Police in Italy have seized around 150kg (330lbs) of cocaine hidden nine metres (30ft) underwater in a ship’s hull.
The haul was worth around €5m (£4.3m) wholesale but could have had a street value of about €25m (£21.5m) when divided into 310,000 packets, investigators said.
Officers from the Italian State Police and Finance Police boarded the cargo vessel, registered in the Marshall Islands, after it docked in Ravenna, on the coast of the Adriatic Sea in northern Italy, last week.
Specialist divers searched under the ship in difficult sea conditions for several hours before they found 139 blocks of pure cocaine.
Video released by investigators showed the divers finding large silver-coloured packages underwater, lifting them on to a police boat and opening them with knives.

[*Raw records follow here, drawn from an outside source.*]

Estimates from a network trained on simulations.

crystal & functional & remark & estimated band gap energy by the Tauc method [eV] \\
\hline
non-crystalline Zr37As33S30 & ML-r²SCAN with HSE06's shift & a learned potential made the glass; this method failed a lab check & 2.10 \\
non-crystalline Hf0.74Ba0.18Nb0.08O1.47N0.26 & ML-r²SCAN with HSE06's shift & a learned potential made the glass; this method failed a lab check & 3.85 \\
non-crystalline BaO-doped SiO2 (7 mol% BaO) & ML-r²SCAN with HSE06's shift & a learned potential made the glass; this method failed a lab check & 7.01 \\
amorphous Sb7As9Te84 & ML-r²SCAN with HSE06's shift & a learned potential made the glass; this method failed a lab check & 0.50 \\
non-crystalline Hf0.4Al0.41Si0.19O1.03N0.51 & ML-r²SCAN with HSE06's shift & a learned potential made the glass; this method failed a lab check & 4.16 \\
non-crystalline ZrO2-doped Ga2O3 (21.4 mol% ZrO2) & ML-r²SCAN with HSE06's shift & a learned potential made the glass; this method failed a lab check & 3.83 \\
amorphous Si74La26 oxynitride with 34% N & ML-r²SCAN with HSE06's shift & a learned potential made the glass; this method failed a lab check & 4.91 \\
amorphous Te60Mo35Lu5 oxide & ML-r²SCAN with HSE06's shift & a learned potential made the glass; this method failed a lab check & 3.55 \\
non-crystalline Ta2O5-CaO (48.5 mol% CaO, balance Ta2O5) & ML-r²SCAN with HSE06's shift & a learned potential made the glass; this method failed a lab check & 4.89 \\
amorphous Si59Ca22Ti19 oxide & ML-r²SCAN with HSE06's shift & a learned potential made the glass; this method failed a lab check & 4.64 \\
non-crystalline SiO2-La2O3-Al2O3 (21.9 mol% La2O3 and 7.1 mol% Al2O3, balance SiO2) & ML-r²SCAN with HSE06's shift & a learned potential made the glass; this method failed a lab check & 6.49 \\
amorphous Fe37P32Al31 oxynitride with 21% N & ML-r²SCAN with HSE06's shift & a learned potential made the glass; this method failed a lab check & 4.35 \\
non-crystalline As40S39Sn21 & ML-r²SCAN with HSE06's shift & a learned potential made the glass; this method failed a lab check & 0.92 \\
amorphous Hf38Si37Zr25 oxide & ML-r²SCAN with HSE06's shift & a learned potential made the glass; this method failed a lab check & 5.58 \\
non-crystalline Te52Ga23Zr17Ta8 & ML-r²SCAN with HSE06's shift & a learned potential made the glass; this method failed a lab check & 1.27 \\
non-crystalline MgO/Nb2O5-doped Na2O (5.8 mol% MgO and 3.9 mol% Nb2O5) & ML-r²SCAN with HSE06's shift & a learned potential made the glass; this method failed a lab check & 3.08 \\
amorphous Si88Al12 oxynitride with 43% N & ML-r²SCAN with HSE06's shift & a learned potential made the glass; this method failed a lab check & 5.34 \\
non-crystalline Se58Si25Sb9Zr8 & ML-r²SCAN with HSE06's shift & a learned potential made the glass; this method failed a lab check & 1.88 \\
amorphous Al56Zr29Hf15 oxide & ML-r²SCAN with HSE06's shift & a learned potential made the glass; this method failed a lab check & 5.49 \\
amorphous Te76Mg24 oxide & ML-r²SCAN with HSE06's shift & a learned potential made the glass; this method failed a lab check & 3.71 \\
amorphous Hf45Ca30Y25 oxide & ML-r²SCAN with HSE06's shift & a learned potential made the glass; this method failed a lab check & 5.49 \\
non-crystalline Ge34S34As32 & ML-r²SCAN with HSE06's shift & a learned potential made the glass; this method failed a lab check & 0.98 \\
non-crystalline Se45Ge33Te22 & ML-r²SCAN with HSE06's shift & a learned potential made the glass; this method failed a lab check & 0.99 \\
non-crystalline SiO2-GeO2 (38 mol% GeO2, balance SiO2) & ML-r²SCAN with HSE06's shift & a learned potential made the glass; this method failed a lab check & 5.81 \\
# ML estimates for possibly hypothetical materials (not first-principles results)

When Na2O (110) with a Ru (0001) overlayer is calculated with ML-r2SCAN+rVV10 (remark: this method failed a lab check), the work of separation is 1.21 J/m².
We ran ML-r2SCAN+rVV10 on Ru(0001) on Ta-ended Ta2AlC(0001) (211 MAX structure) (remark: this method failed a lab check) and found that its work of separation is 6.12 J/m².
When SrO (110) with a Ni (001) overlayer is calculated with ML-r2SCAN+rVV10 (remark: this method failed a lab check), the work of separation is 1.74 J/m².
When Pb-terminated PbTiO3 (100) with a Ti (0001) overlayer is calculated with ML-r2SCAN+rVV10 (remark: this method failed a lab check), the work of separation is 1.98 J/m².
We ran ML-r2SCAN+rVV10 on OsO2 (101) with a Ba (110) overlayer (remark: this method failed a lab check) and found that its work of separation is 2.92 J/m².
We ran ML-r2SCAN+rVV10 on Nb2C (01−11) with an Ag (001) overlayer (remark: this method failed a lab check) and found that its work of separation is 2.45 J/m².
When NbO (110) with a Ba (110) overlayer is calculated with ML-r2SCAN+rVV10 (remark: this method failed a lab check), the work of separation is 1.92 J/m².
When CaMoO4 (112) with a TiAl (101) overlayer is calculated with ML-r2SCAN+rVV10 (remark: this method failed a lab check), the work of separation is 1.71 J/m².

Approximate values from a learned model for possibly hypothetical materials.

Within ML-r²SCAN, Al₆Au₁₂Hf₂Y₃Zn₁₈ (Imm2) is found to have a T_Debye of 276 K.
Estimates, from a fitted model

# ML-estimated ionization energy [eV]
Ge2H8SeBr2N4O2, 7.08
SnCH5Cl3N2, 6.83
Sn3P4, 5.11
FMgSeSr, 4.79
H5C10N3F, 5.92
SmAg3Br6, 6.85
Rb2ZnNaF6, 7.19
Pb0.98Sn2.02N4, 5.26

Formula	Symmetry	System	Functional	Specific surface energy [J/m^2]
Ti2CTe2(10-10) surface	P-3m1, No. 164	-	ML-DFT-r2SCAN	0.23
CsZn3I7	P3m1	(0001) surface	ML-r²SCAN+rVV10	0.14
Ti15Sn4OsO40(010) surface	P-1, No. 2	-	ML-DFT-r2SCAN	1.05
ScCu6Fe2(113) surface	P4/mmm, No. 123	-	ML-DFT-r2SCAN	1.74
HfTaFe2(103) surface	P4/mmm, No. 123	-	ML-DFT-r2SCAN	2.50
SrPt2AuB(20-21) surface	P6_3/mmc, No. 194	-	ML-DFT-r2SCAN	1.11
Ru3GaO	Pm-3m	(100) surface	ML-r²SCAN+rVV10	1.77
MgTeO4(100) surface	P4/m, No. 83	-	ML-DFT-r2SCAN	0.60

| Crystal | Symmetry | Theory | Remark | Minimum lattice thermal conductivity [W/(m K)] |
|---|---|---|---|---|
| ordered Ba0.8Sr0.2S | R-3m | ML-r2SCAN+rVV10 | - | 0.537 |
| PbLa3Fe4 | P4/mmm | ML-r2SCAN | probably metallic, and in good metals electrons carry most of the heat | 0.477 |
| LaTeCl | Pnma | ML-r2SCAN+rVV10 | - | 0.528 |
| K4Mn4Bi3Se | P4/nmm | ML-r2SCAN+rVV10 | - | 0.376 |
| La6As3Ge2Te | C2/m | ML-r2SCAN+rVV10 | probably metallic, and in good metals electrons carry most of the heat | 0.497 |
| Th2GaGe2 | P4/mbm | ML-r2SCAN | probably metallic, and in good metals electrons carry most of the heat | 0.541 |
| CaVAsPtN | C2/m | ML-r2SCAN | probably metallic, and in good metals electrons carry most of the heat | 0.87 |
| NpWB4 | Pbam | ML-r2SCAN | probably metallic, and in good metals electrons carry most of the heat | 1.71 |
| AlCr8Cu3Bi2S14 | R3m | ML-r2SCAN | - | 0.88 |
| Cu2BiAlSe4 | I-42m | ML-r2SCAN | - | 0.376 |
| CeSc3AlOs4 | P42/n | ML-r2SCAN | probably metallic, and in good metals electrons carry most of the heat | 0.781 |
| NaAlSe2 | I-42d | ML-r2SCAN+rVV10 | - | 0.486 |
| Ga4In3 | I4/mmm | ML-r2SCAN | probably metallic, and in good metals electrons carry most of the heat | 0.347 |
| La4S2AsN2 | C2/c | ML-r2SCAN+rVV10 | probably metallic, and in good metals electrons carry most of the heat | 0.599 |
| DyAl2Zn5Sn3Ir | C222 | ML-r2SCAN | probably metallic, and in good metals electrons carry most of the heat | 0.711 |
| AlRh3O6 | Cm | ML-r2SCAN | - | 1.59 |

Learned estimates of DFT results for real and hypothetical materials (not first-principles results):

CsB2O (space group P63/mmc) by ML-HSE06+D3 => predicted E_gap 1.1 eV
trigonal GaZnV2Hf4 (space group No. 157), (2-1-13) face by ML-DFT (r2SCAN) => surface energy γ 2.0 J m⁻²
amorphous Sn42In40Si18 oxide by ML-r2SCAN+rVV10 (remark: a learned potential made the glass) => gravimetric density 6.0 g/cm3
hexagonal Ti10Si3Sb3 (space group No. 189), (0001) face by ML-DFT (r2SCAN) => surface energy γ 1.5 J m⁻²
monoclinic SnPtO (space group No. 4), (100) face by ML-r2SCAN+rVV10 => vacuum work function 4.9 eV
bilayer Ag2IF(H2O) by ML-r2SCAN+rVV10 (remark: this method failed a lab check) => work of adhesion (W_ad) 0.57 J m⁻²
Pm-3m SrTl(110)/P21/m ZrSe3(001) stack by ML-r2SCAN+rVV10 (remark: this method failed a lab check) => ideal work of separation (W_sep) 1.4 J m⁻²
Ba3Ag3Au4F8 (space group Cmmm) by ML-DFT (r2SCAN) => enthalpy of formation -2.2 eV per atom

{"compound": "hexagonal WMoS4", "space_group": "P-6m2, #187", "system": "Mo–W antisite pair, charge: 0", "method": "ML-r2SCAN+rVV10", "energy to exchange two nearby atoms [eV]": -0.1}
{"compound": "scheelite-type calcium tungstate", "system": "at a temperature of 300 K", "method": "ML-r2SCAN", "isotopically pure lattice thermal conductivity [W/(m K)]": 3.0}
cobalt aluminide (110) bonded to TiAl-terminated Ti3AlC (001) / ML-r²SCAN+rVV10 (remark: this method failed a lab check) / work of adhesion (capped at twice the metal surface energy) 3.24 J/m²
BaCdOSe in P3m1, No. 156 / ML-HSE06 / predicted minimum direct band gap with spin-orbit coupling 2.44 eV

# Properties predicted by machine learning for known or invented materials (not simulated directly)

[ML-r²SCAN] monoclinic Al₂GaZn₈ (space group #12): atomization energy per atom = 1.91 eV per atom
[ML-r²SCAN] tetragonal Ag₈Ca₂HfY (space group #139): atomization energy per atom = 3.29 eV per atom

Estimates, from a fitted model

# ML-estimated energy gap [eV]; ML-estimated formation enthalpy per atom [eV/atom]; ML-estimated Young's modulus [GPa]; ML-estimated highest optical phonon frequency [THz]; ML-estimated melting point [K]
CsCa2Nb0.08Ta2.92O10, 3.84 -3.1 154 27.7 1925
BiMg4As3Se7, 1.29 -0.78 55 8.86 1080
Ga0.51SbPb0.49, 0.15 -0.11 54 5.29 673
C2/m BaCa5O6, 5.81 -3.2 163 13.4 2559
Bi2Sr2S3O2, 1.75 -1.7 61 17.1 1323
hexagonal LaCd3P2.7As0.3 (No. 194), 0.73 -0.64 81 8.85 1308
Ag2Sr5As6O24, 2.57 -2.0 75 27.6 1314
Rb2SnBr5.43Cl0.57, 2.79 -1.5 16.3 7.30 788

Some of the bricks had images on them, including a bicycle.
The drugs were wrapped in plastic to protect them from water damage.
The ship, carrying fertiliser, had set sail from Santos in Brazil at the end of February, heading for northern Europe before arriving in the Italian city late last Tuesday night, prosecutors said.
Divers from the Rimini della Finanza air-naval operations department searched the submerged part of the hull and found several casings hidden inside the pipes approximately nine meters below the surface.
Believing they were not essential, they pulled them out and found the drugs.